The observable universe is getting slightly larger with time.
 
Last edited:
swampwiz said:
I was reading that the Big Rip will cause the whole universe to go singular, which sounds to me like another Big Bang.

The Big Rip's "end" of this universe does not correspond to the Big Bang of another universe; that's not what the Big Rip model says.

swampwiz said:
I was reading up on the Big Rip at Wikipedia, where it says that the observable universe is getting smaller, which makes no sense since the universe is expanding.

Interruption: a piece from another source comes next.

stable. In the other limit, if its carbon can also become graphite with no barrier, which may be too easy, the precursor alone first goes on depositing at 475 °C in rev-vdW-DF2. Only bare C atoms and chains become graphite, so any other fragments can jam the face, and delay that by over 100 K. At 200 °C in r²SCAN+rVV10 the cycles don't settle, but swing, and their mean is given. Such swings need the model's uniform layer, and may not be real.", "rev-vdW-DF2": 0.0, "r²SCAN+rVV10": 0.0, "optB88-vdW": 0.0, "RPBE": 0.0}, {"member": "RhF6", "note": "AlF3 or RhF4 or RhF5 leaves as fast as its vapour pressure in the model allows at 75 and 375 to 400 °C in rev-vdW-DF2; 150 to 200, 500 to 550 and 600 °C in r²SCAN+rVV10; 125 to 175 and 400 to 475 °C in optB88-vdW; 150 °C in RPBE. That rate is an upper bound, and the pressure can be several powers of ten off, so any etching, onset or end of growth there is unsure. Near or below the simulated amounts of C* and F*, DFT's layers rebuild the face or react, so their saturation is unsure, and a real face may go on reacting.", "rev-vdW-DF2": 0.0, "r²SCAN+rVV10": 0.0, "optB88-vdW": 0.0, "RPBE": 0.0}, {"member": "RhH(PF3)4", "note": "Any metal from the precursor by itself grows at this compound face's rates, though it would soon cover the face, so such growth may be false. AlF3 leaves as fast as its vapour pressure in the model allows at 375 °C in rev-vdW-DF2; 425 °C in optB88-vdW. That rate is an upper bound, and the pressure can be several powers of ten off, so any etching, onset or end of growth there is unsure. Near or below the simulated amounts of C*, DFT's layers rebuild the face or react, so their saturation is unsure, and a real face may go on reacting.", "rev-vdW-DF2": 0.0, "r²SCAN+rVV10": 0.0, "optB88-vdW": 0.0, "RPBE": 0.0}, {"member": "[RhCl(CO)2]2", "note": "Any metal from the precursor by itself grows at this compound face's rates, though it would soon cover the face, so such growth may be false. The precursor's carbon has no sink in the model's main runs, so any that stays shuts the face, and limits the growth by assumption. A lack of deposition by the precursor alone, or a window's upper end, is therefore no sign that it's stable. In the other limit, if its carbon can also become graphite with no barrier, which may be too easy, the precursor alone first goes on depositing at 250 °C in rev-vdW-DF2. Only bare C atoms and chains become graphite, so any other fragments can jam the face, and delay that by over 100 K. In RPBE the equations couldn't be integrated at some temperatures up to 400 °C, which count as giving no growth. RhCl3 (which is assumed to be as volatile as RhI3) leaves as fast as its vapour pressure in the model allows at 475 to 575 °C in rev-vdW-DF2; 550 to 650 °C in r²SCAN+rVV10; 525 to 600 °C in optB88-vdW. That rate is an upper bound, and the pressure can be several powers of ten off, so any etching, onset or end of growth there is unsure. Growth counts as self-limited at 250 to 275 °C in rev-vdW-DF2, though it's unlimited at a lower temperature. Only thresholds tell the two apart, so it may still rise in step with the dose. Near or below the simulated amounts of C*, DFT's layers rebuild the face or react, so their saturation is unsure, and a real face may go on reacting.", "rev-vdW-DF2": 0.0, "r²SCAN+rVV10": 0.0, "optB88-vdW": 0.0, "RPBE": 0.0}, {"member": "[RhCl(PF3)2]2", "note": "Any metal from the precursor by itself grows at this compound face's rates, though it would soon cover the face, so such growth may be false. At 300 °C in optB88-vdW the cycles don't settle, but swing, and their mean is given. Such swings need the model's uniform layer, and may not be real. Near or below the simulated amounts of C*, DFT's layers rebuild the face or react, so their saturation is unsure, and a real face may go on reacting.", "rev-vdW-DF2": 0.0, "r²SCAN+rVV10": 0.0, "optB88-vdW": 0.0, "RPBE": 0.0}], "agreement": {"margin": 25.0, "all methods but RPBE": {"on_each_member's_sign": {"agree": 0, "disagree": 0, "too_close_to_tell": 12}, "on_each_pair's_order": {"agree": 0, "disagree": 0, "too_close_to_tell": 66}}, "all methods": {"on_each_member's_sign": {"agree": 0, "disagree": 0, "too_close_to_tell": 12}, "on_each_pair's_order": {"agree": 0, "disagree": 0, "too_close_to_tell": 66}}, "r²SCAN+rVV10 against rev-vdW-DF2": {"on_each_member's_sign": {"agree": 0, "disagree": 0, "too_close_to_tell": 12}, "on_each_pair's_order": {"agree": 0, "disagree": 0, "too_close_to_tell": 66}, "mean_difference": 0.0, "mean_absolute_difference_as_percent_of_the_mean_size": null, "mean_absolute_difference_in_changes_between_members_as_percent_of_their_mean_size": null}, "optB88-vdW against rev-vdW-DF2": {"on_each_member's_sign": {"agree": 0, "disagree": 0, "too_close_to_tell": 12}, "on_each_pair's_order": {"agree": 0, "disagree": 0, "too_close_to_tell": 66}, "mean_difference": 0.0, "mean_absolute_difference_as_percent_of_the_mean_size": null, "mean_absolute_difference_in_changes_between_members_as_percent_of_their_mean_size": null}, "RPBE against rev-vdW-DF2": {"on_each_member's_sign": {"agree": 0, "disagree": 0, "too_close_to_tell": 12}, "on_each_pair's_order": {"agree": 0, "disagree": 0, "too_close_to_tell": 66}, "mean_difference": 0.0, "mean_absolute_difference_as_percent_of_the_mean_size": null, "mean_absolute_difference_in_changes_between_members_as_percent_of_their_mean_size": null}}}]}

Yes, it does make sense (in the sense of the Big Rip model being consistent--which is not the same as it actually describing our universe; as @phinds notes, our best evidence is that it doesn't). The size of the observable universe is determined by how far away an object can be and still send light signals towards us that will eventually reach us. This is determined by two effects that work against each other: the light signals move towards us, but the expansion of the universe carries the light signals away from us. If the universe's expansion is accelerating and the rate of acceleration is itself increasing (which is what the Big Rip model says--as opposed to standard dark energy, where the rate of acceleration is, at most, constant--it never increases), then the second effect outweighs the first and the distance to the edge of the observable universe decreases with time.
 
PeterDonis said:
The size of the observable universe is determined by how far away an object can be and still send light signals towards us that will eventually reach us.
I don't think that's right. The observable universe should be the particle horizon. At least that's what it commonly signifies in the LCDM context. What you're describing is the event horizon (same as the article).
 
Bandersnatch said:
The observable universe should be the particle horizon. At least that's what is commonly referred to in the LCDM context. What you're describing is the event horizon

Looking at the Wikipedia article [1], it seems like they're using the following definition of "observable universe":

"...this implies that the size of the observable universe is continually shrinking; the distance to the edge of the observable universe which is moving away at the speed of light from any point moves ever closer"

This seems to be describing the event horizon, so that's what I assumed the OP was referring to. For clarity, the article should probably have used the term "event horizon" instead.

[1] https://en.wikipedia.org/wiki/Big_Rip
 
Come to think of it, proper distance to the particle horizon in the Big Rip scenario should grow to infinity, right?
What does it do in terms of comoving distance, though?
 
phinds said:
The Big Rip is seen as an unlikely scenario under current conditions and there is no reason to believe conditions will change.

The observable universe is getting slightly larger with time.
More precisely, there are very strong theoretical reasons to believe that a "big rip" scenario is fundamentally impossible. There's no way to rule it out experimentally, but the possibility of a "big rip" would make it really hard for physics to make sense at all.